Sudanese police fired tear gas and beat women protesting outside a Sudanese court Tuesday during the trial of a female journalist accused of violating the Islamic dress code by wearing trousers in public.Hussein, along with 12 other women, were charged with indecent dressing for wearing pants.
Police moved in swiftly and dispersed about 50 protesters, mostly women, who were supporting Lubna Hussein, a former U.N. worker facing 40 lashes on the charge of "indecent dressing." Some of the women demonstrators wore trousers in solidarity with Hussein while others wore more traditional dress.

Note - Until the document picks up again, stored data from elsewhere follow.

| compound | symmetry | method | remark | current spin polarization [%] |
|---|---|---|---|---|
| Ba₆MgCu₂ | C2/m | ML-DFT-r2SCAN | - | 0 |
| Eu₅Ge₃O₁₂F | P-1 | ML-DFT-r2SCAN | - | 100 |
| SnFeRhPt | I-4m2 | ML-DFT-r2SCAN | - | 52 |
| LaScCo₂C₂ | P-4m2 | ML-DFT-r2SCAN | - | 9 |
| Tb₃V₈Zn₃NiSn₂ | Cmcm | ML-DFT-r2SCAN | 4f moments left out | 3 |
| Cu8In3Sn | R3m | ML-DFT-r2SCAN | - | 15 |
| Mn₂IrAu | Pmm2 | ML-DFT-r2SCAN | - | 22 |
| WNiPd₁₄ | P-3m1 | ML-DFT-r2SCAN | - | 0 |
| Cr5Fe42Co28Si5 | P-62m | ML-DFT-r2SCAN | - | 61 |
| MnNi9Ga2 | P4/mmm | ML-DFT-r2SCAN | - | 42 |
| Sc₂Co₃Ni | R-3m | ML-DFT-r2SCAN | - | 39 |
| NbV₂Au₉ | P4/mmm | ML-DFT-r2SCAN | - | -12 |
Surrogate-model predictions for real and hypothetical materials:

Q: What does ML-r2SCAN+rVV10 with HSE06 band edges give for CuPd(110) on CaZrO3(001) (orthorhombic perovskite structure)?
A: The electron Schottky barrier is 2.34 eV.

Q: What does ML-r2SCAN+rVV10 with HSE06 band edges give for Pt(001) on Y2O3(110) (bixbyite structure)?
A: The electron Schottky barrier is 2.96 eV.

Task: estimate the ML-r2SCAN+rVV10 with HSE06 band edges result for the LaScO3(100)/Be(0001) interface.
Answer: electron Schottky barrier 2.04 eV

Q: What does ML-r2SCAN+rVV10 with HSE06 band edges give for Ag(111) on Li2O(111) (antifluorite structure)?
A: The electron Schottky barrier is 5.06 eV.

Q: What does ML-r2SCAN+rVV10 with HSE06 band edges give for Pb(001) on Ta2O5(110) (B-type pentoxide structure)?
A: The electron Schottky barrier is 1.77 eV.

Q: What does ML-r2SCAN+rVV10 with HSE06 band edges give for the Sr-ended SrHfO3(010)/Ga(010) interface?
A: The electron Schottky barrier is 2.04 eV.

Task: estimate the ML-r2SCAN+rVV10 with HSE06 band edges result for the Pb-ended PbTiO3(100)/Pt3Sn(111) interface.
Answer: electron Schottky barrier 1.79 eV

Q: What does ML-r2SCAN+rVV10 with HSE06 band edges give for the YAlO3(100)/Pt(001) interface?
A: The electron Schottky barrier is 4.04 eV.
ML-r²SCAN gives TiAuGa (space group P63/mmc) a predicted VBM–CBM gap of 0.00 eV.

ML-HSE06 with spin–orbit coupling predicts that the ZnxCd1−xSe (x = 0.4375)/Si1−xGex (x = 0.65625) heterojunction, pseudomorphic on InP(001) (remark: this method failed a lab check) has a valence-band offset (first layer minus the second layer) of -1.24 eV.

ML-r²SCAN+rVV10 predicts that Fm-3m Fe3Si(111) on P3121 GeO2(10-11) (remark: this method failed a lab check) has a work of interfacial separation of 2.70 J/m².

ML-r²SCAN with hybrid band edges predicts that an Al2Zn2O5/In2AsP stack (remark: a learned potential made the glass; this method failed a lab check) has a conduction-band offset (insulator minus the semiconductor) of 1.82 eV.

ML-r²SCAN+rVV10 predicts that V and S on each other's sites in K2AgVS4 (space group Fddd) (charge: 0) has a formation energy of a pair of neighbouring anti-site defects of 5.41 eV.

ML-r²SCAN predicts that a CsSiBi(010) slab (space group Cmc21) has an ionisation energy of 2.53 eV.

ML-r²SCAN gives AgZn6Al17O32 (space group P-4m2) a predicted VBM–CBM gap of 2.80 eV.

ML-r²SCAN predicts that a TiSeS(110) slab (space group Imma) has a surface energy σ of 0.36 J/m².

ML-r²SCAN gives a pair of Al_La and La_Al antisite defects in La3Al (space group P63/mmc) (charge: 0) a formation energy of a pair of neighbouring anti-site defects of 1.12 eV.

ML-r²SCAN gives AcTh3Ru4 (space group P21/m) an E_form of -0.39 eV/atom.

ML-r²SCAN+rVV10 with HSE06 band edges gives CuAu (101) deposited on zircon-structured HfSiO4 (101) a Φ_Bn of 4.12 eV.

ML-r²SCAN gives Hf4Ga2CN (space group P-3m1) a plasma frequency of 3.92 eV.

ML-r²SCAN gives a Bi/BP (001) Schottky junction an interface energy E_int of 1.04 J/m².

ML-r²SCAN+rVV10 gives the hexagonal ZnO (0001)A/bcc W (111) interface (remark: this method failed a lab check) a work of interfacial separation of 4.08 J/m².

ML-HSE06 gives AgMgAlS3 (space group Cc) a high-frequency relative permittivity of 4.54.

ML-r²SCAN predicts that Ca2YIr7O16 (space group R3m) (remark: without LO-TO splitting) has a highest phonon wavenumber at q = 0 (without LO–TO splitting) of 679 cm^-1.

Trousers are considered indecent under the strict interpretation of Islamic law, adopted by Sudan's Islamic regime which came to power after a coup led by President Omar al-Bashir in 1989. But activists and lawyers say the implementation of the law is arbitrary
The punishment for such a "crime" is 40 lashes. For her part, she has gone on the record saying that she'd take 40,000 lashes to protest this Islamist nonsense. She's done nothing wrong, and exerting her rights puts her and her supporters in mortal peril.
The judge has delayed ruling on the case until September 7, 2009, to address the possibility that Hussein is immune from prosecution as a UN worker. That does nothing to help the other women who were arrested along with Hussein, but for her part, Hussein has said that she wants the prosecution to go forward to highlight the misogynistic attitudes of the Sudanese regime.